What's a hobbist? Is that a hobbit with a lisp?
I'm with crutschow -- the conveniences of the digital scopes greatly outweigh some of their disadvantages. My main complaint about the ones I've used is that they tend to be harder to trigger than the good analog scopes I've used. But they're getting better.
The features I use and like the most are:
Being able to press a button and have the waveform saved to a thumb drive. This completely beats out the old method of finding the Polaroid camera, film, and hooking things up, then coating those stinking pictures. You young punks haven't lived until you have to get 50 or 100 waveforms taken, then pasted into your lab notebook.
Yeah, it really sucked!
I look at transient stuff a lot and I've never used an analog storage scope I was overly impressed with. The digital scopes really shine here.

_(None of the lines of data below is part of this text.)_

Task: estimate the TM result for Sr2FeO2F2 in I4/mmm.
Answer: total magnetic moment per atom 0.5 μ_B/atom

Task: estimate the HSE03 result for AlTiH6 in R-3 (keeping the CrAlH6 lattice).
Answer: total magnetic moment per atom 0.1 μ_B/atom

Task: estimate the PBEsol result for CoLaSi in P4/nmm.
Answer: total magnetic moment per atom 0.1 μ_B/atom

Q: What does HSE06 give for LaGdGa2Al6 in Amm2?
A: The total magnetic moment per atom is 0.7 μ_B/atom.

Q: What does optB86b-vdW give for Rh2MnSc in P4/mmm?
A: The total magnetic moment per atom is 1.1 μ_B/atom.

Task: estimate the HISS result for MoFr2OCl5 in I4mm.
Answer: total magnetic moment per atom 0.1 μ_B/atom

Task: estimate the WC result for AlNiRuMn in F-43m (+2.25% strain along the [001] axis, no transverse cell relaxation).
Answer: total magnetic moment per atom 1.0 μ_B/atom

Q: What does r²SCAN+rVV10 give for VTe2 in P-3m1?
A: The total magnetic moment per atom is 0.4 μ_B/atom.

Q: What does PBEsol give for Ni7Al in I4/mmm (+0.75% biaxial strain in the (100) plane)?
A: The total magnetic moment per atom is 0.3 μ_B/atom.

Task: estimate the WC result for AlCoMn2 in F-43m (strained +1.5% in shear between [110] and [001]) (remark: doubtful: the run may have ended in a false, metastable or unconverged electronic or spin state).
Answer: total magnetic moment per atom 1.9 μ_B/atom
In the lab, unstrained AlCoMn2 (F-43m) shows a saturation moment per atom of 0.4825 μB (polycrystal, spontaneous magnetisation from isotherms at 2 K up to 10 T).

Q: What does PBEsol+SOC give for Co4AlTi in F-43m?
A: The total magnetic moment per atom is 0.5 μ_B/atom.

Task: estimate the WC result for PtMn2Mo in P4/mmm.
Answer: total magnetic moment per atom 0.5 μ_B/atom

Q: What does HSE06 give for GaNiO3 in P63/mmc?
A: The total magnetic moment per atom is 0.2 μ_B/atom.

Q: What does HSE06 give for GdSiO in C2/m (+2% uniaxial strain along [11-20])?
A: The total magnetic moment per atom is 0.0 μ_B/atom.

Q: What does r²SCAN+rVV10 give for Fe2BC in Amm2?
A: The total magnetic moment per atom is 1.3 μ_B/atom.

Q: What does PBEsol give for MoCo2 in Immm (+1% biaxial strain in the (001) plane)?
A: The total magnetic moment per atom is 0.4 μ_B/atom.

Q: What does PBEsol+SOC give for Ga2Ti2La in I4/mmm?
A: The total magnetic moment per atom is 0.4 μ_B/atom.

Task: estimate the LDA result for Au4Rh3Pt2 in Fmm2.
Answer: total magnetic moment per atom 0.2 μ_B/atom

Task: estimate the SCAN result for FeNaO6Cl in P312.
Answer: total magnetic moment per atom 0.2 μ_B/atom

Q: What does r²SCAN give for Ir3Fe in P4/mmm (biaxially strained by +2.25% in the (001) plane, cell otherwise fixed)?
A: The total magnetic moment per atom is 0.0 μ_B/atom.

Q: What does HSE06 give for GdSeF in P4/nmm (keeping the GdSF lattice)?
A: The total magnetic moment per atom is 2.3 μ_B/atom.

Q: What does HSE12s give for MnBa2TeO6 in Fm-3m (remark: not the ground state)?
A: The total magnetic moment per atom is 0.5 μ_B/atom.

Q: What does r²SCAN give for GaMn2AgTe4 in I-42m (keeping the AgZn2GaTe4 lattice)?
A: The total magnetic moment per atom is 1.2 μ_B/atom.

Q: What does rev-vdW-DF2 give for SnMnIn in P4/nmm?
A: The total magnetic moment per atom is 1.1 μ_B/atom.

I use the FFT and math stuff substantially less than I thought I would (I can look at a signal and have a pretty good idea what its FFT looks like and about the only thing I use the math for is the occasional plotting of real-time power waveforms).
A feature I use a lot is the digital filter on the input channel. It is very handy to be able to e.g. band-limit a signal with a few button presses. This is much cooler than routing your signal through one of those Krohn-Hite filter boxes.

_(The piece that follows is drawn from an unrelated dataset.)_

{"formula": "Zn3Al3As2PS3", "sg": "Cm", "xc": "HSE", "remark": "doubtful: it includes the strain energy of another functional's geometry", "energy relative to the composition-weighted average of ZnAlAsS and ZnAlPS in their R3m forms [meV atom⁻¹]": 0.418}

I also use the measurement functions a lot -- I use RMS voltage, peak-to-peak voltage, and frequency the most.
As far as I know, all the inexpensive digital scopes are made in the far east. I've used one or two that I weren't terribly impressed with (and one failed while I was using it). I have a B&K 2534A on my bench currently as a loaner and it's OK for most of the stuff I do. When that scope goes home to momma, I'll go back to my HP 4 channel 100 MHz digital scope, which is still a pretty good scope even though it's about 20 years old.